Involved Team Members

  • Product Managers are in the lead and accountable.
  • UX Research helps with conducting interviews in a professional manner and at scale.
  • Engineering team representatives gather firsthand customer feedback which helps to better understand their needs during later phases.

Tools and Techniques

  • User Personas to depict target users, their work context, skills, and motivation
  • JTBD to describe typical jobs of these users
  • 5 Whys to drill deeper regarding problems mentioned by customers in order to truly understand the root cause
  • Opportunity Solution Tree or Impact Mapping to start building a formal model of pains and gains
  • SWOT analysis to understand how global trends or competitors might impact your product offering

Things to Watch out for

  • Stay in the problem space; focus on the customers’ problems.
  • Freely go back to the source of the idea or pain; ask for clarification but never for solutions.
  • Make assumptions. You will not comfortably have all the answers and information. But make these assumptions explicit.
  • Don’t trust internal experts, instead talk to real users.
  • Don’t be too focused on your product only but think about the JTBD from the user’s perspective.

Example

We’d like to share a classic example – it’s likely that every Product Manager has experienced it or will do at some point.

In a B2B context, especially often when the product solves a suite of problems for different personas, it’s necessary to establish a team of professional Customer Success (CS) managers to help customers utilize the product in order to achieve goals. See the challenges and tips of working with Customer Success and Consulting. Understandably, CS would come to Product Managers to pass on feature requests.

Once the CS expressed, firmly, that a customer must upload their own safety signs to the platform, otherwise their most important jobs cannot be done.

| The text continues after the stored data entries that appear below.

Computed values

Calculations on PbSi2Ge3 (Imm2) with DFT-PBEsol yield an electronic density of states near the Fermi level (within about 0.4 eV) of 0.107 states/eV per atom.
With DFT-PBEsol, we obtain for a neutral nitrogen vacancy in Cs2LiIrC6N6 (Fm-3m) (supercell of 32 atoms) (remark: doubtful: the cell's symmetry or starting geometry may have kept it from a lower structure) an average outward displacement of the defect's nearest neighbors of -0.110 Å and a maximum change in position of a host atom of 0.281 Å.
With DFT (LDA), we obtain for a neutral hydrogen interstitial in Ge2Sc2Te5 (P-3m1) (supercell of 36 atoms) a theoretical widest band gap in the vicinity of the Fermi level of 0.294 eV and a theoretical HOMO-LUMO energy gap ΔE_HL of 0.294 eV.
With DFT-PBEsol, we obtain for MnP-type CrAs(010) surface (7.2 Å thick film) a net magnetic moment μ of 1.4 μ_B/atom.
Calculations on ordered LiMg0.25Hg0.75 (Im-3m) with DFT-PBE yield a ΔH_f of -0.3 eV per atom.
With PET-OMat-S (machine-learned potential), we obtain for Si7C (P-43m) a mixing energy relative to C and Si in the Fd-3m structure of 160.6 meV/atom.
With MACE-MPA-0 (machine-learned potential), we obtain for Al2B2Sb3P (Fmm2) a bulk elastic modulus of 77 GPa.
With DFT-PBEsol, we obtain for oxygen on the nitrogen site (site 4 of 6) in ordered Sc0.5In0.5N (P3m1) (1 out of 18) an a-axis length of 3.237 Å, a c lattice constant of 15.71 Å, a ⟨d_NN⟩ (dopant site, 6-fold coordination) of 2.341 Å and a volumetric strain based on volume per atom of 0.330 %.
With DFT-PBEsol, we obtain for a neutral Br-on-Cl antisite (site 2 of 2) in Li5Cl4Br (I4/mmm) (50-atom cell, from the pure elements) a ΔE_f of 0.5 eV.
Calculations on cobalt on the silicon site (site 1 of 3) in ordered Si0.5Ge0.5 (P3m1) (1 out of 12) with DFT-PBE yield an a-axis length of 3.969 Å, a c lattice constant of 9.595 Å, a ⟨d_NN⟩ (dopant site, 4-fold coordination) of 2.291 Å and a volumetric strain based on volume per atom of -1.229 %.
Calculations on ordered CdSe0.75S0.25 (P-43m) with PET-OMAD-S+D3(BJ) (machine-learned potential) yield a cell volume per atom of 26 Å^3/atom.
Calculations on selenium on the nitrogen site (next to 3 Sc and 3 Y) in YScAlN3 (P3m1) (8.33% Se substitution) with DFT-PBE yield an a-axis length of 3.257 Å, a c lattice constant of 7.972 Å, a ⟨d_NN⟩ (dopant site, 6-fold coordination) of 2.525 Å and a volumetric strain based on volume per atom of 5.635 %.
Calculations on a sheet of CrCl3 (P3212) (1 layer) with DFT (LDA) yield a CBM depth below vacuum of 5.0 eV.
Calculations on RuNi(110) surface (P4/mmm) (5.4 Å thick film) with DFT-r2SCAN yield a surface formation energy of 2.8 J/m^2.
With DFT-PBEsol, we obtain for the (110) surface of MgZnHF3 (Cmcm) (9.0 Å film) a CBM depth below vacuum of 2.5 eV.
Calculations on FeB(001) surface (Pnma) (4.0 Å thick film) with DFT-PBEsol yield a net magnetic moment μ of 1.0 μ_B/atom.
Calculations on Sc2AgAl (Fm-3m) with DFT (LDA) (remark: doubtful) yield an electronic density of states near the Fermi level (within about 0.4 eV) of 0.873 states/eV per atom.
With vdW-DF-cx, we obtain for Pd2GeSi (Pmn21) an electronic density of states near the Fermi level (within about 0.4 eV) of 0.261 states/eV per atom.
Calculations on a neutral Hf vacancy (site 2 of 2) in Hf3ZrO8 (P-42m) (24-atom cell) with DFT-PBEsol yield an average outward displacement of the defect's nearest neighbors of 0.064 Å and a maximum change in position of a host atom of 0.282 Å.
With DFT-r2SCAN, we obtain for Mg3NiF8 (P2/m) a maximum local spin moment of 1.770 μ_B.
Calculations on Ge substituting for Al (site 2 of 2) in AlH3 (Pnnm) (8.33% Ge) with DFT-PBEsol yield a theoretical widest band gap in the vicinity of the Fermi level of 1.783 eV and a theoretical HOMO-LUMO energy gap ΔE_HL of 0.000 eV. When undoped AlH3 (R-3c) is measured, the optical gap is 3.72 eV (powder, UV-vis diffuse reflectance absorption edge).
Calculations on the neutral boron self-interstitial in Ga3B2As5 (Cm) (vs. pure elements, 30 atoms/cell) with SevenNet-0 (machine-learned potential) yield a ΔE_f of 1.0 eV.
With DFT-PBEsol, we obtain for MnGeO3 ilmenite a maximum local spin moment of 4.377 μ_B. In experiments on it, the ordered moment is 4.6 μB (for Mn, at 4.2 K, by neutron diffraction, on a powder).
Calculations on Sc4InAl2N7 (R3m) with PET-OMAD-S (machine-learned potential) yield a VRH shear modulus G of 130.4 GPa, a VRH-averaged elastic modulus E of 324.8 GPa, an elastic stiffness c11 of 409.8 GPa, an elastic stiffness c12 of 124.5 GPa, an elastic stiffness c13 of 101.5 GPa and an elastic stiffness c33 of 436.6 GPa.
With DFT-PBE, we obtain for Mg10ZnCdO12 (P-1) a ΔH_f of -2.4 eV per atom.
Calculations on a thin film exposing the (10-10) face of Pd3PtTe4 (thickness ~7 Å, S replacing the outermost Te atoms) with DFT-PBEsol yield a mean NN distance of 2.604 Å, a thickness t measured between outermost atomic centres of 4.855 Å and a d_NN between a substituted site and the rest of the film of 2.517 Å.
Calculations on a neutral tungsten-on-tellurium antisite defect (site 5 of 7) in WMo3SeTe7 (P3m1) (supercell of 36 atoms) with DFT-HSE06 (remark: doubtful) yield a total spin magnetic moment of the cell of 0.499 μ_B and a maximum local spin moment of 0.134 μ_B.
With DFT-r2SCAN, we obtain for ordered Mg0.5Cd0.5S(11-20) surface (R-3m) (3.8 Å thick film) a CBM depth below vacuum of 3.9 eV.
Calculations on tungsten on the niobium site in ordered Ta0.5Nb0.5C (Pmma) (1 out of 8) with DFT-PBE yield an electronic density of states near the Fermi level (within about 0.4 eV) of 0.405 states/eV per atom.
With DFT-r2SCAN, we obtain for LaLuO3(11-20) surface (P3m1) (7.5 Å thick film) a CBM depth below vacuum of 1.0 eV.
With DFT-PBE, we obtain for a neutral nitrogen interstitial in EuCo2Al9 (P6/mmm) (supercell of 24 atoms) a maximum change in position of a host atom of 0.110 Å.
Calculations on AuAg3(11-20) surface (R-3m) (5.8 Å thick film) with DFT-PBEsol yield a surface formation energy of 1.2 J/m^2.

Example of ISO safety sign
Source: ISO

Considering that all safety signs are introduced by lawful parties, e.g. government agencies or ISO, and such signs already exist in the platform, the Product Managers were curious and confused about this request. A few back and forths with CS didn’t offer any clarity of the “Why”, the Product Managers interviewed the customer directly.

The result? Not only the customer strongly opposed the idea of self-uploading signs, but they also believe that it should be the platform that offers those signs out of the box. What actually led to this request in the first place was that a new addition to the current set of signs was published by the authorities, but had not been updated on the platform. And without digging into the problem or validating the hypothesis, the respective CS simply suggested that the customer shall update signs on their own.

This is why “all eggs in one bucket” is arbitrary. And it’s insufficient to take stakeholder information as the only source of truth. Discover the problem directly with the customer, like you don’t have any solution in mind.